How to complete this task >> The required output is all lines below that contain the word "VASP".

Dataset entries
Relaxed structures: CdCr2Se4

In CdCr2Se4, a fraction x of the Cd atoms was replaced by Mg. Every composition used one cell of 14 atoms with 2 of these sites, and the atoms and the lattice relaxed.

CdCr2Se4 (Fd-3m), spin-polarized, relaxed in PBEsol+U (VASP):
{"group": "Fd-3m", "origin": 2, "cell": {"a": 10.805}, "sites": [["Cd", "8a", 0.125, 0.125, 0.125], ["Cr", "16d", 0, 0, 0.5], ["Se", "32e", 0.0143, 0.0143, 0.7357]]}

CdCr2Se4 (Fd-3m), spin-polarized, relaxed in LAK (VASP):
{"group": "Fd-3m", "origin": 2, "cell": {"a": 10.992}, "sites": [["Cd", "8a", 0.125, 0.125, 0.125], ["Cr", "16d", 0, 0, 0.5], ["Se", "32e", 0.0149, 0.0149, 0.7351]]}

MgCdCr4Se8 (F-43m), spin-polarized, relaxed in PBEsol+U (VASP):
{"group": "F-43m", "cell": {"a": 10.767}, "sites": [["Cd", "4c", 0.25, 0.25, 0.25], ["Cr", "16e", 0.1256, 0.1256, 0.8744], ["Mg", "4b", 0, 0, 0.5], ["Se", "16e", 0.1106, 0.1106, 0.1106], ["Se", "16e", 0.1373, 0.1373, 0.6373]]}

MgCdCr4Se8 (F-43m), spin-polarized, relaxed in LAK (VASP):
{"group": "F-43m", "cell": {"a": 10.92}, "sites": [["Cd", "4c", 0.25, 0.25, 0.25], ["Cr", "16e", 0.1255, 0.1255, 0.8745], ["Mg", "4b", 0, 0, 0.5], ["Se", "16e", 0.11, 0.11, 0.11], ["Se", "16e", 0.1368, 0.1368, 0.6368]]}

MgCr2Se4 (Fd-3m), spin-polarized, relaxed in PBEsol (Quantum ESPRESSO):
{"group": "Fd-3m", "origin": 2, "cell": {"a": 10.607}, "sites": [["Cr", "16d", 0, 0, 0.5], ["Mg", "8a", 0.125, 0.125, 0.125], ["Se", "32e", 0.0135, 0.0135, 0.7365]]}

MgCr2Se4 (Fd-3m), spin-polarized, relaxed in PBEsol+U (VASP):
{"group": "Fd-3m", "origin": 2, "cell": {"a": 10.727}, "sites": [["Cr", "16d", 0, 0, 0.5], ["Mg", "8a", 0.125, 0.125, 0.125], ["Se", "32e", 0.0123, 0.0123, 0.7377]]}

MgCr2Se4 (Fd-3m), spin-polarized, relaxed in LAK (VASP):
{"group": "Fd-3m", "origin": 2, "cell": {"a": 10.843}, "sites": [["Cr", "16d", 0, 0, 0.5], ["Mg", "8a", 0.125, 0.125, 0.125], ["Se", "32e", 0.0118, 0.0118, 0.7382]]}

Exercise response >>
CdCr2Se4 (Fd-3m), spin-polarized, relaxed in PBEsol+U (VASP):
CdCr2Se4 (Fd-3m), spin-polarized, relaxed in LAK (VASP):
MgCdCr4Se8 (F-43m), spin-polarized, relaxed in PBEsol+U (VASP):
MgCdCr4Se8 (F-43m), spin-polarized, relaxed in LAK (VASP):
MgCr2Se4 (Fd-3m), spin-polarized, relaxed in PBEsol+U (VASP):
MgCr2Se4 (Fd-3m), spin-polarized, relaxed in LAK (VASP):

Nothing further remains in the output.